The next week I loaded up my paperwork, my flybox, my computer, and headed to the bus rank. It took three requests to find the entrance, which was ‘down there’ ‘that side’ ‘go (direction of pointed finger).’ In other words, very well hidden from the main road despite the fact that the building takes up a whole block with ORANGE all over it…

Once I found the entrance and explained my problem I was directed to the ‘service area’ ‘that side.’ Inside the door I had to give them my passport number and sign in before I was allowed to sit on a bench inside the office and watch men eating at their desks and texting on their phones. Finally I was called to sit in a chair next to one of the men who proceeded, after I explained my problem, to ‘test’ my flybox. He plugged it into one of their computers, then sat texting for 5 minutes. Once again, my inner ugly American began to surface. “Is there a problem?” I asked. “I need to test the speed,” he said, and began telling me I should take the box home and run the test, call him and tell him what the speed was. I tried to quietly explain to him that this was not my job. “But I need to tell the engineers what is wrong,” he said. I may not have been as quiet when I told him I was not asking him to come home and do my job.

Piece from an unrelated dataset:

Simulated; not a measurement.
{"formula": "Tl2NiCrF6", "space_group": "I4/mmm", "property": "magnetic ground state among collinear orders", "method": {"name": "r²SCAN+U (U = 2.4 eV on Ni and 1 eV on Cr)", "program": "dft", "known_error": "On oxides and halides with a U in our tests, it told rightly whether a magnet has a net moment or is an antiferromagnet in 158 of 184, missed measured ordered moments by 0.3 μB on average, and gave an order to 10 of 11 that really have none. Its competing phases and elements may have used any of our builds. Put on one zero, their energies agreed within 0.13 meV per atom in nine of ten, but about one magnetic run in fifty ended in another state."}, "notes": ["The moments are spins alone, and a site's is that within a sphere whose radius is about 0.4 of its atom's shortest bond.", "A label such as F1 counts that element's sites, in the structure's order.", "The values with spin–orbit coupling rest on a further run, with no atom moved and the spins started along c. All the others leave it out.", "In our tests on five chlorides and bromides, the gap in r²SCAN with a U was up to 1.5 eV too narrow. We have tested no fluoride, whose gap may be several eV too narrow."], "caution": "Some of these results are doubtful; see the notes after them.", "structure": {"cell": {"a": 5.95, "c": 8.084}, "sites": [["Tl", "4d", 0, 0.5, 0.25], ["Ni", "2a", 0, 0, 0], ["Cr", "2b", 0, 0, 0.5], ["F", "4e", 0, 0, 0.2547], ["F", "8h", 0.2408, 0.2408, 0]], "relaxed_in": "r²SCAN+U (U = 2.4 eV on Ni and 1 eV on Cr)", "starting_structure": "a calculated one from the Alexandria database"}, "values": {"magnetic_order": "antiferromagnetic", "kind_of_order_is_decided_in_this_method": true, "net_moment_μB_per_formula_unit": 0.0, "site_moments_μB": {"Ni": [1.72, -1.72], "Cr": [3.12, -3.12], "F1": [0.03, -0.03]}, "with_spin_orbit": {"sizes_of_spin_moments_μB": {"Ni": 1.72, "Cr": 3.12}}, "without_it_on_the_same_k_points": {"sizes_of_spin_moments_μB": {"Ni": 1.72, "Cr": 3.12}}, "list_of_orders": [{"order": "the ground state's order (spins opposed in none of the Cr–Ni pairs at 4.04 Å and all at 4.22 Å)", "energy_meV_per_magnetic_atom": -34}, {"order": "Cr opposed to Ni (spins opposed in all of the Cr–Ni pairs at 4.04 Å and all at 4.22 Å)", "energy_meV_per_magnetic_atom": -23}, {"order": "spins opposed in none of the Cr–Ni pairs at 4.04 Å and half at 4.22 Å", "energy_meV_per_magnetic_atom": -20}, {"order": "spins opposed in half of the Cr–Ni pairs at 4.04 Å and half at 4.22 Å", "energy_meV_per_magnetic_atom": -13.6}, {"order": "parallel spins", "energy_meV_per_magnetic_atom": 0}]}, "ground_state": {"method": "r²SCAN+U", "program": "dft", "energy_above_hull_meV_per_atom": 87}, "notes_on_the_results": {"notes": ["By their coarse meshes of k-points, the list's energies can be several meV off.", "The lowest calculated mixture of competing phases rests on the fitted energy of Ni, with which that metal's compounds are usually off by 0.1 eV for each of its atoms, and seldom by over 0.3. Alloys and other metal-rich compounds of Ni are left out in r²SCAN+U, and one of them might lower the mixture.", "Spins are parallel out to 4.04 Å, and opposed in all of the Cr–Ni pairs at 4.21 Å and in all of the Cr–Cr pairs at 5.83 Å. The spins form alternating (100) layers, 3.0 Å apart. The pairs that F bridges at over 140° are Cr–F–Ni at 4.04 Å (180°), all parallel; and Cr–F–Ni at 4.21 Å (180°), all opposed.", "This is the lowest state found from seven collinear starts. The list's distances and energies, per Ni or Cr atom, are from rougher runs with fewer k-points, on the structure relaxed from parallel spins. With the two compared states relaxed and with the full k-points, this state lies 37 meV per Ni or Cr atom below parallel spins. The list leaves out further states, from −9.0 up.", "The electrons with a U may settle in several states, and this is the lowest that a search found in this cell."]}}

“Where do you stay?” he asked. (stay=live in Botswana) I told him I ‘stay’ in Kopong.  “You are the only one in Kopong to complain,” he said. It took me a minute to recover from that. How could he know I was the only one? And so what? I explained that I use the flybox in a number of different places, that I travel with it. “I need this for my work,” I said, “I am a writer and I need to send my stories in.” This is sort of true. I am a writer, but I’m not sending all that many stories anywhere… “What do you write about?” he said. “I write about companies and how bad their service is.” It just came out. I couldn’t stop myself.

The power of the press—he then began calling people and setting up for me to get a new flybox. First he wanted to know if I had kept the box it had come in—eight months ago. Why? I asked. “We need to see the serial number on the box to be sure you have the right one.” I pointed out the serial number on the contract I had in hand. That seemed to confuse him, but a couple of phone calls later he smiled and said I could get a flybox if I gave him mine and waited a couple of days for one to come from the warehouse. I began to laugh. As I often say about life here, It’s a Monty Python sketch that isn’t working. I told him once again that NO, I was not handing over my flybox until someone handed me a new one. Well, then, it seemed the only thing I could do was go to the Main Mall (the other side of the city) to their main store and start there.

I have work to do I said. I have a job. I can’t run all over your country. I paid for internet connection, it is your job to provide internet connection. He really wanted to make me happy, he said. I could see where this was going…

Okay, I said, packing up my flybox, my computer, my paperwork, and my exhausted self. Go Siame. I will go to Main Mall.

That was a week ago. I did indeed have work to do. I do indeed have a job. Right now I’m resting up and doing my meditation in preparation for my next visit to customer ‘service.’